Your objective
Using the ClickHouse replication guide, answer these questions, marking your answers the same way.
(a) What command does the guide give as the first, simplest approach?
(b) According to the guide, which type of task should not be deleted from the replication queue?
(c) Which three columns does it say to use as filters when checking in system.parts whether the parts exist and are active?

====== Passage provided ======

ClickHouse® Replication problems

Finding and troubleshooting problems in the replication_queue

Common problems & solutions

  • If the replication queue does not have any Exceptions only postponed reasons without exceptions just leave ClickHouse® do Merges/Mutations and it will eventually catch up and reduce the number of tasks in replication_queue. Number of concurrent merges and fetches can be tuned but if it is done without an analysis of your workload then you may end up in a worse situation. If Delay in queue is going up actions may be needed:

  • First simplest approach: try to SYSTEM RESTART REPLICA db.table (This will DETACH/ATTACH table internally)

How to check for replication problems

  1. Check system.replicas first, cluster-wide. It allows to check if the problem is local to some replica or global, and allows to see the exception. allows to answer the following questions:

    • Are there any ReadOnly replicas?
    • Is there the connection to zookeeper active?
    • Is there the exception during table init? (Code: 999. Coordination::Exception: Transaction failed (No node): Op #1)
  2. Check system.replication_queue.

    • How many tasks there / are they moving / are there some very old tasks there? (check created_time column, if tasks are 24h old, it is a sign of a problem):
    • You can use this qkb article query: https://kb.altinity.com/altinity-kb-setup-and-maintenance/altinity-kb-replication-queue/
    • Check if there are tasks with a high number of num_tries or num_postponed and postponed_reason this is a sign of stuck tasks.
    • Check the problematic parts affecting the stuck tasks. You can use columns new_part_name or parts_to_merge
    • Check which type is the task. If it is MUTATE_PART then it is a mutation task. If it is MERGE_PARTS then it is a merge task. These tasks can be deleted from the replication queue but GET_PARTS should not be deleted.
  3. Check system.errors

  4. Check system.mutations:

    • You can check that in the replication queue are stuck tasks of type MUTATE_PART, and that those mutations are still executing system.mutations using column is_done
  5. Find the moment when the problem started and collect/analyze / preserve logs from that moment. It is usually during the first steps of a restart/crash

  6. Use part_log and system.parts to gather information of the parts related with the stuck tasks in the replication queue:

    • Check if those parts exist and are active from system.parts (use partition_id, name as part and active columns to filter)
    • Extract the part history from system.part_log
    • Example query from part_log:
SELECT hostName(), * FROM 
cluster('all-sharded',system.part_log)
WHERE
    hostName() IN ('chi-prod-live-2-0-0','chi-prod-live-2-2-0','chi-prod-live-2-1-0')
    AND table = 'sessions_local'
    AND database = 'analytics'
    AND part_name in ('20230411_33631_33654_3')
  1. If there are no errors, just everything get slower - check the load (usual system metrics)

====== Given records ======

{"formula": "InGa3Se4", "sg": "Pm-3m", "xc": "DFT-HSE06", "compression modulus [GPa]": 64}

Calculated properties

Formula	System	Theory	Remark	Activation barrier [eV]	Reverse barrier [eV]
otherwise clean Si (001)-2×1 surface with +3.0% in-plane lattice strain	reaction GeH3* → GeH2* + H* (decomposition of an adsorbed fragment; the group's H moves to a surface Si atom that is two bonds from its site, and its Ge atom bonds to a surface Si atom that is bonded to its site) at the two atoms of one dimer (Si-GeH3 and Si-H), 2.51 nm² cell	HSE06-D3(BJ)//r2SCAN+rVV10	r2SCAN+rVV10 missed its lab check on barriers; a bare dimer is flat rather than buckled in some state; on this stretched face a flat dimer may be lower; the path was followed in a higher electronic state	0.67	0.89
First-principles data

InZnRhLa$_{2}$ in #11
functional: r2SCAN
mean Bader charge on lanthanum atoms: 1.32 e
mean Bader charge on rhodium atoms: -1.28 e
mean Bader charge on zinc atoms: -0.35 e
mean Bader charge on indium atoms: -1.01 e

Zn$_{2}$MgO$_{3}$ in #71
functional: r2SCAN
mean Bader charge on magnesium atoms: 1.75 e
mean Bader charge on zinc atoms: 1.32 e
mean Bader charge on oxygen atoms: -1.46 e

Mg2FeRh4Sn in P4/mmm
functional: r2SCAN
mean Bader charge on magnesium atoms: 1.60 e
mean Bader charge on iron atoms: 0.64 e
mean Bader charge on rhodium atoms: -1.09 e
mean Bader charge on tin atoms: 0.52 e

Pd$_{2}$YCaP$_{2}$ in #164
functional: r2SCAN
mean Bader charge on calcium atoms: 1.45 e
mean Bader charge on yttrium atoms: 1.86 e
mean Bader charge on palladium atoms: -0.65 e
mean Bader charge on phosphorus atoms: -1.00 e

Sn$_{4}$Mg in #14
functional: r2SCAN
mean Bader charge on magnesium atoms: 1.47 e
mean Bader charge on tin atoms: -0.37 e

Al$_{5}$Pt$_{2}$Sr in #71
functional: r2SCAN
mean Bader charge on strontium atoms: 1.39 e
mean Bader charge on platinum atoms: -4.25 e
mean Bader charge on aluminum atoms: 1.42 e

C10H9O3N2Cl·H2O in P1
functional: r2SCAN+rVV10
mean Bader charge on carbon atoms: 0.38 e
mean Bader charge on hydrogen atoms: 0.27 e
mean Bader charge on oxygen atoms: -1.24 e
mean Bader charge on nitrogen atoms: -0.79 e
mean Bader charge on chlorine atoms: -0.22 e

Fe$_{7}$P$_{4}$ in #187
functional: r2SCAN
mean Bader charge on iron atoms: 0.45 e
mean Bader charge on phosphorus atoms: -0.79 e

======

Problem solution
(a) SYSTEM RESTART REPLICA db.table
(b) GET_PARTS
(c) partition_id, name and active